The ranges marking the entrances to the Atlantic and Pacific ends of the canal which lead out to sea were equipped with fourth order range lenses and 150 watt concentrated filament lamps, producing approximately 300,000 candlepower. All other ranges marking the various channels throughout the canal were equipped with 12 inch diameter pressed glass semaphore lenses; and in those where 100 watt lamps were used, the resulting candlepower was approximately 45,000 candlepower; those in which 60 watt lamps were used, 30,000 candlepower. Where it was necessary to use spherical mirrors in conjunction with the lenses, such as where it was desired to equalize the intensity of any two lights forming a range, the candlepower was increased about 35%. To accomplish this, the spherical mirror was placed behind the light source and carefully adjusted.

As a result of modernization to date, and depending on their distance from the main channel and the light intensity in candles required by the navigator, the lenses are flat, spreadlite or Fresnel. Their candlepower could be anywhere from 1,400 to 900,000 candles.

For lighthouse purposes, the canal is divided into natural divisions. The first one extends from deep water at the Atlantic end to Gatun, known as the Atlantic section; the second from Gatun to Gamboa, known as the Gatun Lake section; the third from Gamboa to Pedro Miguel Locks, known as the Culebra Cut section; the fourth from Pedro Miguel Locks to Miraflores Locks, known as the Miraflores Lake section; and the fifth from Miraflores Locks to deep water at the Pacific end known as the Pacific section.

The Lighthouse Division of the Panama Canal Company was created on April 14, 1914, and headed by W.F. Beyer, Assistant Engineer. On July 1, 1915, as the result of a reorganization, it became a Subdivision of the Marine Division and functioned as part of this division and later Marine Bureau until another restructuring in 1959, when it became part of the Dredging Division's Repair Branch. The lighthouses are unmanned and maintained by the Dredging Division today.

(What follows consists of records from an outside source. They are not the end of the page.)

Computed values

H at the asymmetric 52.2° grain boundary (3 -4 0)/(2 -11 10) (Σ75) in CsCl-type RuAl (lowest arrangement found, 3.0 solute atoms per nm²) was studied in RPBE (remark: not checked against measurements; a lower structure may exist), where its mean segregation energy per solute atom (segregated state minus most stable site in bulk RuAl) equals -0.58 eV.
Simulation summary

Q: What does MACE-MPA-0 (machine-learned potential) give for cubic Mn2Se4Zn (Fd-3m, no. 227) (+1.2% biaxial strain in the (001) plane)?
A: The mean atomic volume is 22.0 Å3/atom.

Task: estimate the DFT-PBEsol result for trigonal GaInNSb (P3m1, no. 156) (+1% biaxial strain in the (0001) plane).
Answer: mean atomic volume 21.7 Å3/atom

Task: estimate the DFT-PBE result for monoclinic Ga3InO6 (Cm, no. 8).
Answer: mean atomic volume 11.8 Å3/atom

Task: estimate the GFN1-xTB (tight binding) result for trigonal MoS2Se2Ti (P3m1, no. 156) (remark: doubtful: it relaxed to a cell whose proportions differ from the given one's by over 8%).
Answer: mean atomic volume 18.6 Å3/atom

Q: What does PBE+D3 give for α-LiFeO2-type lithium indium oxide (-2.4% biaxial strain in the (001) plane)?
A: The mean atomic volume is 11.2 Å3/atom.

When SiSe2 (Ibam) is measured, the volume is 28.25 Å³/atom (diffraction).
Q: What does DFT (LDA) give for SiSe2 (P63/mmc)?
A: The mean atomic volume is 19.3 Å3/atom.

Q: What does PET-OMat-S (machine-learned potential) give for tetragonal BaSrTi2O6 (BST50) (I4mm, no. 107)?
A: The mean atomic volume is 12.9 Å3/atom.

Task: estimate the PET-OMat-S (machine-learned potential) result for tetragonal GaHg2Ni3 (P4/mmm, no. 123) (+0.75% uniaxial strain along [110]).
Answer: mean atomic volume 14.6 Å3/atom

Q: What does DFT-PBE give for orthorhombic Br2CsIPb (Pmmm, no. 47)?
A: The mean atomic volume is 46.2 Å3/atom.

Experimentally, CsVMo2O8 (P-3m1) at ambient pressure has a volume of 18.45 Å³/atom (diffraction).
Task: estimate the PW91 result for CsVMo2O8 (P-3m1) (at 2 GPa).
Answer: mean atomic volume 18.1 Å3/atom

Q: What does DFT-PBEsol give for hexagonal C4Mo2TaW (P-6m2, no. 187)?
A: The mean atomic volume is 12.1 Å3/atom.

Q: What does DFT-PBEsol give for orthorhombic Hg3SeTe2 (Imm2, no. 44)?
A: The mean atomic volume is 32.7 Å3/atom.

Task: estimate the r2SCAN+rVV10 result for monoclinic Si5Sn (P2_1/m, no. 11) (-2% biaxial strain in the (001) plane).
Answer: mean atomic volume 21.5 Å3/atom

Q: What does DFT-PBEsol give for monoclinic HfNb2O8Zr (Pm, no. 6)?
A: The mean atomic volume is 10.9 Å3/atom.

Experimentally, AlF3 (R-3c) has a volume of 10.90 Å³/atom (diffraction).
Q: What does DFT-PBEsol give for rhombohedral aluminium fluoride?
A: The mean atomic volume is 11.2 Å3/atom.

Task: estimate the PET-OMat-S (machine-learned potential) result for Zr2Nb2CrC5 (R-3m).
Answer: mean atomic volume 11.5 Å3/atom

Several lighthouses were turned over to the Republic of Panama in 1979. It is the Panama Canal Commission's understanding that the National Port Authority of the Republic of Panama maintains them. There is no indication that existing lighthouses will be replaced by the new Panama Canal Authority, come the year 2000, unless a valid need exists, such as the widening of existing channels or requirements for land where the lighthouses are located.

There are lighthouses in Panama that were reverted in accordance with the 1977 treaties, which are outside of the Panama Operating area. The names of those lights are as follows: Isla Grande, Farallon Sucio, Moro Puercos, Cape Mala, Jicarita, Taboguilla, and San Jose.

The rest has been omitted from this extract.